About this task =
According to the article on the food relief program, how many of the 159 contractors chosen by the U.S. Department of Agriculture to deliver boxes containing produce lack the required license?

Reading passage =
-- Opening Marker --

Contractors with no experience in food distribution are looking for suppliers on Facebook while some food banks scramble to find desperately needed deliveries.
A food relief program championed by President Donald Trump and his daughter Ivanka is relying on some contractors who lack food distribution experience and aren’t licensed to deal in fresh fruits and vegetables.
The contractors on Friday began delivering boxes containing fresh produce to food banks and other nonprofits. Forty-nine out of the 159 contractors picked by the U.S. Department of Agriculture to deliver boxes containing produce don’t have a requisite license from the same agency, according to a search of the USDA’s database using the information released about the contractors.
Some of the contractors are established companies, and many food banks told ProPublica they’re successfully and gratefully receiving shipments. But other contractors have eclectic backgrounds with little track record in food distribution, such as a wedding planner, a caterer and a “brand builder.”
As a result, some food banks are left scrambling for shipments or even callbacks.

-- Closing Marker --

Raw data =
-- Opening Marker --

0.0141], ["N", 0.0031, 0.3312, 0.0135], ["Ga", 0.1672, 0.6665, 0.0556], ["Ga", 0.3344, 0.9997, 0.0557], ["Ga", 0.1665, 0.1666, 0.0554], ["Ga", 0.3331, 0.4997, 0.055], ["Ga", 0.5008, 0.8333, 0.0554], ["Ga", 0.5002, 0.3335, 0.056], ["Ga", 0.6668, 0.6659, 0.0555], ["Ga", 0.8342, 0.0006, 0.0551], ["Ga", 0.6674, 0.1654, 0.0552], ["Ga", 0.8335, 0.5002, 0.0562], ["Ga", 0.0003, 0.834, 0.0556], ["Ga", 0.0004, 0.3324, 0.0552], ["N", 0.0, 0.5, 0.0693], ["N", 0.1667, 0.8333, 0.0693], ["N", 0.0, 0.0, 0.0693], ["N", 0.1667, 0.3333, 0.0693], ["N", 0.3333, 0.6667, 0.0693], ["N", 0.3333, 0.1667, 0.0693], ["N", 0.5, 0.5, 0.0693], ["N", 0.6667, 0.8333, 0.0693], ["N", 0.5, 0.0, 0.0693], ["N", 0.6667, 0.3333, 0.0693], ["N", 0.8333, 0.6667, 0.0693], ["N", 0.8333, 0.1667, 0.0693], ["Ga", 0.0, 0.5, 0.1112], ["Ga", 0.1667, 0.8333, 0.1112], ["Ga", 0.0, 0.0, 0.1112], ["Ga", 0.1667, 0.3333, 0.1112], ["Ga", 0.3333, 0.6667, 0.1112], ["Ga", 0.3333, 0.1667, 0.1112], ["Ga", 0.5, 0.5, 0.1112], ["Ga", 0.6667, 0.8333, 0.1112], ["Ga", 0.5, 0.0, 0.1112], ["Ga", 0.6667, 0.3333, 0.1112], ["Ga", 0.8333, 0.6667, 0.1112], ["Ga", 0.8333, 0.1667, 0.1112], ["N", 0.1667, 0.6667, 0.1249], ["N", 0.3333, 1.0, 0.1249], ["N", 0.1667, 0.1667, 0.1249], ["N", 0.3333, 0.5, 0.1249], ["N", 0.5, 0.8333, 0.1249], ["N", 0.5, 0.3333, 0.1249], ["N", 0.6667, 0.6667, 0.1249], ["N", 0.8333, 1.0, 0.1249], ["N", 0.6667, 0.1667, 0.1249], ["N", 0.8333, 0.5, 0.1249], ["N", 0.0, 0.8333, 0.1249], ["N", 1.0, 0.3333, 0.1249], ["Ga", 0.1667, 0.6667, 0.1668], ["Ga", 0.3333, 1.0, 0.1668], ["Ga", 0.1667, 0.1667, 0.1668], ["Ga", 0.3333, 0.5, 0.1668], ["Ga", 0.5, 0.8333, 0.1668], ["Ga", 0.5, 0.3333, 0.1668], ["Ga", 0.6667, 0.6667, 0.1668], ["Ga", 0.8333, 1.0, 0.1668], ["Ga", 0.6667, 0.1667, 0.1668], ["Ga", 0.8333, 0.5, 0.1668], ["Ga", 0.0, 0.8333, 0.1668], ["Ga", 1.0, 0.3333, 0.1668], ["N", 0.0, 0.5, 0.1805], ["N", 0.1667, 0.8333, 0.1805], ["N", 0.0, 0.0, 0.1805], ["N", 0.1667, 0.3333, 0.1805], ["N", 0.3333, 0.6667, 0.1805], ["N", 0.3333, 0.1667, 0.1805], ["N", 0.5, 0.5, 0.1805], ["N", 0.6667, 0.8333, 0.1805], ["N", 0.5, 0.0, 0.1805], ["N", 0.6667, 0.3333, 0.1805], ["N", 0.8333, 0.6667, 0.1805], ["N", 0.8333, 0.1667, 0.1805], ["Ga", 0.0, 0.5, 0.2224], ["Ga", 0.1667, 0.8333, 0.2224], ["Ga", 0.0, 0.0, 0.2224], ["Ga", 0.1667, 0.3333, 0.2224], ["Ga", 0.3333, 0.6667, 0.2224], ["Ga", 0.3333, 0.1667, 0.2224], ["Ga", 0.5, 0.5, 0.2224], ["Ga", 0.6667, 0.8333, 0.2224], ["Ga", 0.5, 0.0, 0.2224], ["Ga", 0.6667, 0.3333, 0.2224], ["Ga", 0.8333, 0.6667, 0.2224], ["Ga", 0.8333, 0.1667, 0.2224], ["N", 0.1667, 0.6667, 0.2361], ["N", 0.3333, 1.0, 0.2361], ["N", 0.1667, 0.1667, 0.2361], ["N", 0.3333, 0.5, 0.2361], ["N", 0.5, 0.8333, 0.2361], ["N", 0.5, 0.3333, 0.2361], ["N", 0.6667, 0.6667, 0.2361], ["N", 0.8333, 1.0, 0.2361], ["N", 0.6667, 0.1667, 0.2361], ["N", 0.8333, 0.5, 0.2361], ["N", 0.0, 0.8333, 0.2361], ["N", 1.0, 0.3333, 0.2361], ["H", 0.3333, 1.0, 0.2579], ["H", 0.1667, 0.1667, 0.2579], ["H", 0.3333, 0.5, 0.2579], ["H", 0.5, 0.8333, 0.2579], ["H", 0.6667, 0.6667, 0.2579], ["H", 0.6667, 0.1667, 0.2579], ["H", 0.8333, 0.5, 0.2579], ["H", 0.0, 0.8333, 0.2579], ["H", 1.0, 0.3333, 0.2579], ["O", 0.8247, 0.8832, 0.6815], ["O", 0.9752, 0.2226, 0.7924], ["O", 0.5311, 0.6886, 0.6837], ["O", 0.742, 0.4323, 0.8574], ["O", 0.1595, 0.3074, 0.9597], ["O", 0.3245, 0.9278, 0.9133], ["Zr", 0.2319, 0.0275, 0.9301], ["O", 0.8391, 0.3713, 0.7948], ["O", 0.696, 0.5838, 0.6885], ["O", 0.9725, 0.3094, 0.9097], ["O", 0.6608, 0.321, 0.9617], ["O", 0.6094, 0.7453, 0.7383], ["Zr", 0.0367, 0.1867, 0.9307], ["O", 0.9995, 0.346, 0.7384], ["O", 0.1725, 0.517, 0.6878], ["Nb", 0.3316, 0.0096, 0.8234], ["Zr", 0.573, 0.9344, 0.8114], ["O", 0.9947, 0.6831, 0.6872], ["Nb", 0.404, 0.8345, 0.933], ["Nb", 0.264, 0.1796, 0.7217], ["O", 0.1908, 0.8522, 0.6397], ["O", 0.6375, 0.5117, 0.7445], ["O", 0.7253, 0.6935, 0.9075], ["Zr", 0.5655, 0.2695, 0.877], ["O", 0.9673, 0.0434, 0.8378], ["Nb", 0.6828, 0.7309, 0.6588], ["O", 0.994, 0.5507, 0.64], ["O", 0.1336, 0.8959, 0.8228], ["Zr", 0.3398, 0.5087, 0.6651], ["O", 0.4708, 0.0241, 0.6438], ["O", 0.3527, 0.1649, 0.9623], ["O", 0.2218, 0.3885, 0.8917], ["O", 0.1718, 0.8343, 0.9609], ["Zr", 0.8261, 0.6041, 0.8851], ["O", 0.1269, 0.2149, 0.7048], ["Nb", 0.9258, 0.1827, 0.8296], ["O", 0.8743, 0.6793, 0.9618], ["O", 0.7034, 0.8217, 0.9629], ["Zr", 0.9254, 0.5061, 0.8273], ["O", 0.903, 0.8563, 0.7322], ["O", 0.737, 0.3176, 0.7462], ["O", 0.642, 0.867, 0.8486], ["Zr", 0.0518, 0.8133, 0.7218], ["O", 0.3345, 0.3017, 0.7562], ["Nb", 0.5201, 0.3378, 0.9403], ["O", 0.0029, 0.0367, 0.6373], ["Zr", 0.7896, 0.4945, 0.7668], ["O", 0.3939, 0.1675, 0.697], ["O", 0.6349, 0.4374, 0.909], ["O", 0.8267, 0.7528, 0.8577], ["Nb", 0.3936, 0.3462, 0.7951], ["O", 0.3936, 0.4372, 0.7041], ["O", 0.7373, 0.1163, 0.8298], ["O", 0.6722, 0.8563, 0.635], ["Zr", 0.931, 0.8433, 0.8222], ["O", 0.2676, 0.5861, 0.8587], ["O", 0.3044, 0.1408, 0.6395], ["Nb", 0.5697, 0.5779, 0.7171], ["O", 0.1814, 0.6508, 0.918], ["O", 0.8565, 0.1773, 0.9583], ["Zr", 0.8138, 0.3058, 0.9331], ["O", 0.2119, 0.3577, 0.6404], ["O", 0.5167, 0.6128, 0.8754], ["O", 0.8465, 0.0732, 0.7342], ["O", 0.5124, 0.5522, 0.6388], ["O", 0.9755, 0.4942, 0.9625], ["Nb", 0.78, 0.9011, 0.7517], ["Nb", 0.9901, 0.0517, 0.6756], ["O", 0.6678, 0.2101, 0.9048], ["O", 0.5042, 0.9774, 0.9595], ["O", 0.3103, 0.6582, 0.6416], ["O", 0.6884, 0.0017, 0.7757], ["O", 0.0142, 0.6101, 0.8649], ["O", 0.4927, 0.4643, 0.9606], ["O", 0.9937, 0.361, 0.8493], ["Nb", 0.2968, 0.6511, 0.8202], ["O", 0.0176, 0.0048, 0.9591], ["Nb", 0.0386, 0.6643, 0.9392], ["O", 0.4667, 0.0339, 0.7969], ["Nb", 0.3292, 0.0277, 0.6654], ["O", 0.4595, 0.7289, 0.7976], ["O", 0.4079, 0.2063, 0.9111], ["Zr", 0.8249, 0.2173, 0.763], ["O", 0.3499, 0.6939, 0.961], ["O", 0.8346, 0.87, 0.7883], ["O", 0.5761, 0.4151, 0.7959], ["O", 0.8063, 0.672, 0.6389], ["Nb", 0.0064, 0.3461, 0.6997], ["Nb", 0.3618, 0.4563, 0.864], ["O", 0.8765, 0.6339, 0.8065], ["O", 0.1275, 0.0977, 0.9095], ["Zr", 0.0912, 0.4927, 0.8862], ["Zr", 0.1653, 0.6928, 0.6664], ["O", 0.3555, 0.8362, 0.8319], ["O", 0.1259, 0.9986, 0.6874], ["O", 0.9277, 0.187, 0.6746], ["O", 0.1941, 0.0153, 0.7412], ["O", 0.5296, 0.8256, 0.9072], ["O", 0.3131, 0.169, 0.8101], ["O", 0.6888, 0.3659, 0.6404], ["O", 0.3321, 0.4552, 0.8197], ["O", 0.4324, 0.0898, 0.8561], ["Zr", 0.8183, 0.5109, 0.6661], ["Zr", 0.8453, 0.8296, 0.938], ["O", 0.1243, 0.5888, 0.8055], ["O", 0.9972, 0.7766, 0.914], ["O", 0.8214, 0.9581, 0.9061], ["O", 0.4344, 0.3397, 0.8599], ["O", 0.9052, 0.5046, 0.9128], ["Nb", 0.6704, 0.814, 0.884], ["O", 0.8751, 0.3948, 0.691], ["O", 0.961, 0.6482, 0.7473], ["O", 0.2636, 0.861, 0.6928]]}, "structure_after_r2scan": {"lattice_angstrom": [[9.567, 5.524, 0.0], [-9.567, 5.524, 0.0], [0.0, 0.0, 46.711]], "sites_fractional": [["Ga",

-- Closing Marker --

Your response =
Forty-nine